And Israeli Prime Minister Menachem Begin believed Iraq would attack Israel after it finished with Iran.

"On the 4th of October in Baghdad in the newspaper al Tahawra the following statement was made: the Iranian people should not fear the Iraqi nuclear reactor which is not intended to be used against Iran but against a Zionist enemy," Begin said.

Israel's strike stymied Hussein's nuclear ambitions, but he pressed ahead with chemical weapons. Iraqi aircraft began dropping mustard gas on Iranian troops in 1983. Later Hussein would turn chemical weapons on his own citizens, Kurds in the north of Iraq. The Iran-Iraq war finally ended in 1988. It had been devastating to both countries. Hussein had started the war flush with cash and at the pinnacle of his powers. He ended it with hundreds of thousands of Iraqis dead, and billions of dollars in foreign debt.

It was a dangerous moment for him, says Tripp.

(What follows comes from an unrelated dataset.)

0.6562, 0.8934], ["Si", 0.0517, 0.2891, 0.7855], ["N", 0.1231, 0.9492, 0.8096], ["Al", 0.17, 0.4936, 0.8421], ["Si", 0.8399, 0.3282, 0.9465], ["Si", 0.1427, 0.6047, 0.7333], ["N", 0.1912, 0.488, 0.7215], ["O", 0.259, 0.015, 0.7525], ["N", 0.7209, 0.8608, 0.7494], ["Al", 0.8235, 0.8195, 0.9435], ["N", 0.795, 0.3862, 0.8552], ["Si", 0.491, 0.6882, 0.8235], ["N", 0.1632, 0.1197, 0.8633], ["Si", 0.6658, 0.4742, 0.9428], ["O", 0.7081, 0.7037, 0.7023], ["N", 0.0248, 0.6742, 0.8086], ["N", 0.9972, 0.5349, 0.6533], ["Si", 0.1385, 0.7229, 0.8868], ["N", 0.6213, 0.797, 0.8489], ["O", 0.941, 0.2584, 0.7593], ["N", 0.9824, 0.1337, 0.9076], ["N", 0.8217, 0.8161, 0.7966], ["Al", 0.4061, 0.2174, 0.7181], ["Al", 0.0455, 0.5486, 0.7858], ["N", 0.1821, 0.3264, 0.959], ["O", 0.3999, 0.5136, 0.6923], ["N", 0.9854, 0.6708, 0.9073], ["Al", 0.052, 0.0474, 0.8283], ["Al", 0.875, 0.6133, 0.7346], ["Si", 0.6304, 0.385, 0.7641], ["Al", 0.6176, 0.7893, 0.8914], ["Al", 0.101, 0.6945, 0.6773], ["Al", 0.6599, 0.6844, 0.774], ["N", 0.4818, 0.1447, 0.9003], ["O", 0.0377, 0.2016, 0.6925], ["N", 0.3141, 0.2983, 0.9092], ["N", 0.1197, 0.8205, 0.9596], ["Al", 0.5439, 0.4196, 0.8208], ["N", 0.0279, 0.4021, 0.8091], ["Si", 0.3249, 0.3097, 0.9452], ["Al", 0.8491, 0.3357, 0.6657], ["Al", 0.8539, 0.1672, 0.8901], ["O", 0.6407, 0.8328, 0.6474]]}, "structure_after_r2scan": {"lattice_angstrom": [[9.567, 5.524, 0.0], [-9.567, 5.524, 0.0], [0.0, 0.0, 46.185]], "sites_fractional": [["Ga", 0.0056, 0.5135, 0.6118], ["Ga", 0.173, 0.8436, 0.6101], ["Ga", 0.0051, 0.0151, 0.606], ["Ga", 0.1703, 0.3401, 0.6091], ["Ga", 0.3398, 0.675, 0.6054], ["Ga", 0.3427, 0.172, 0.6082], ["Ga", 0.508, 0.5042, 0.6029], ["Ga", 0.6685, 0.841, 0.6047], ["Ga", 0.5001, 0.0049, 0.6087], ["Ga", 0.6789, 0.3464, 0.6089], ["Ga", 0.842, 0.6873, 0.6079], ["Ga", 0.8366, 0.1727, 0.6089], ["N", 0.1725, 0.6754, 0.5956], ["N", 0.3354, 0.0028, 0.593], ["N", 0.1782, 0.1807, 0.5939], ["N", 0.3369, 0.506, 0.5938], ["N", 0.503, 0.84, 0.5926], ["N", 0.5092, 0.3389, 0.5927], ["N", 0.6715, 0.676, 0.5927], ["N", 0.8335, 0.0068, 0.5925], ["N", 0.669, 0.1729, 0.5949], ["N", 0.8429, 0.5165, 0.5941], ["N", 0.0103, 0.8474, 0.5934], ["N", 0.0065, 0.3449, 0.5954], ["Ga", 0.1658, 0.6676, 0.5523], ["Ga", 0.333, 0.9996, 0.5516], ["Ga", 0.1692, 0.1692, 0.5517], ["Ga", 0.3324, 0.4998, 0.551], ["Ga", 0.5003, 0.835, 0.5507], ["Ga", 0.5013, 0.3322, 0.551], ["Ga", 0.6687, 0.6683, 0.5505], ["Ga", 0.8336, 0.0016, 0.5508], ["Ga", 0.6667, 0.1674, 0.5523], ["Ga", 0.8348, 0.5021, 0.5522], ["Ga", 0.002, 0.835, 0.5516], ["Ga", 0.0011, 0.3355, 0.5525], ["N", 0.0, 0.5, 0.5374], ["N", 0.1667, 0.8333, 0.5374], ["N", 0.0, 0.0, 0.5374], ["N", 0.1667, 0.3333, 0.5374], ["N", 0.3333, 0.6667, 0.5374], ["N", 0.3333, 0.1667, 0.5374], ["N", 0.5, 0.5, 0.5374], ["N", 0.6667, 0.8333, 0.5374], ["N", 0.5, 0.0, 0.5374], ["N", 0.6667, 0.3333, 0.5374], ["N", 0.8333, 0.6667, 0.5374], ["N", 0.8333, 0.1667, 0.5374], ["Ga", 0.0, 0.5, 0.495], ["Ga", 0.1667, 0.8333, 0.495], ["Ga", 0.0, 0.0, 0.495], ["Ga", 0.1667, 0.3333, 0.495], ["Ga", 0.3333, 0.6667, 0.495], ["Ga", 0.3333, 0.1667, 0.495], ["Ga", 0.5, 0.5, 0.495], ["Ga", 0.6667, 0.8333, 0.495], ["Ga", 0.5, 0.0, 0.495], ["Ga", 0.6667, 0.3333, 0.495], ["Ga", 0.8333, 0.6667, 0.495], ["Ga", 0.8333, 0.1667, 0.495], ["N", 0.1667, 0.6667, 0.4812], ["N", 0.3333, 1.0, 0.4812], ["N", 0.1667, 0.1667, 0.4812], ["N", 0.3333, 0.5, 0.4812], ["N", 0.5, 0.8333, 0.4812], ["N", 0.5, 0.3333, 0.4812], ["N", 0.6667, 0.6667, 0.4812], ["N", 0.8333, 1.0, 0.4812], ["N", 0.6667, 0.1667, 0.4812], ["N", 0.8333, 0.5, 0.4812], ["N", 0.0, 0.8333, 0.4812], ["N", 1.0, 0.3333, 0.4812], ["Ga", 0.1667, 0.6667, 0.4388], ["Ga", 0.3333, 1.0, 0.4388], ["Ga", 0.1667, 0.1667, 0.4388], ["Ga", 0.3333, 0.5, 0.4388], ["Ga", 0.5, 0.8333, 0.4388], ["Ga", 0.5, 0.3333, 0.4388], ["Ga", 0.6667, 0.6667, 0.4388], ["Ga", 0.8333, 1.0, 0.4388], ["Ga", 0.6667, 0.1667, 0.4388], ["Ga", 0.8333, 0.5, 0.4388], ["Ga", 0.0, 0.8333, 0.4388], ["Ga", 1.0, 0.3333, 0.4388], ["N", 0.0, 0.5, 0.4249], ["N", 0.1667, 0.8333, 0.4249], ["N", 0.0, 0.0, 0.4249], ["N", 0.1667, 0.3333, 0.4249], ["N", 0.3333, 0.6667, 0.4249], ["N", 0.3333, 0.1667, 0.4249], ["N", 0.5, 0.5,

"There were coup attempts, there were mutinies, there were murders. There was a great deal of unrest. And I think beyond that the general feeling amongst the Iraqi public that we've survived the war and now we deserve something else. But he also faced a problem in his own family, in his own clan. He found that there were ambitious members of that family who were wanting to replace Saddam Hussein," he says.

The Iraqi leader appealed to his Arab neighbors for help. He wanted them to write off his war debts. Then he started haranguing them. Saddam Hussein accused next-door Kuwait of stealing Iraqi oil. He demanded compensation. Then, on August 2, 1990, Iraq invaded.

Saddam Hussein's spokesman announced the annexation of Kuwait on Baghdad television. "Our fellow citizens," he said. "History has proved that Kuwait is a part of Iraq. We are appealing to all Iraqis to go with their heroic leader, Saddam Hussein."

Hussein's gamble backfired. The West had supported him against Iran in the 1980s. But now it turned against him. The stability of the Persian Gulf was too important. 

Phebe Marr says the Iraqi leader simply didn't understand the rest of the world and was surrounded by people who told him only what he wanted to hear.

"If you look at this man and this regime--he has kept himself in power through this clan network, not exactly egalitarian, not exactly modern. And the more power that has come into his hands, the worse the decisions have gotten. It is not a mystery," Marr says.

Early in 1991, a US-led military coalition forced Saddam Hussein out of Kuwait. In the days after the Gulf War, the Iraqi people found themselves at a juncture. 

The regime was faltering, according to Kanan Makiya.

"There is a wonderful Iraqi colloquial expression about what happened in 1991. In Arabic it is hajiz al-khawf inkiser, or "the barrier of fear broke." And fear in that sense truly was like a wall, like the Berlin Wall that broke in 1991 that led to the uprising in which the overwhelming number of people participated in trying to overthrow the regime," he says.

But Hussein's forces managed to crush the uprising. The international coalition that had just driven him out of Kuwait stood by and watched. The familiar repression returned. 12 years later, Saddam Hussein remains the president of Iraq. Since the Gulf War, he has withstood sanctions, weapons inspections and airstrikes. The Iraqi dictator may have lost his wars outside Iraq, but he has never yet lost his hold on power at home.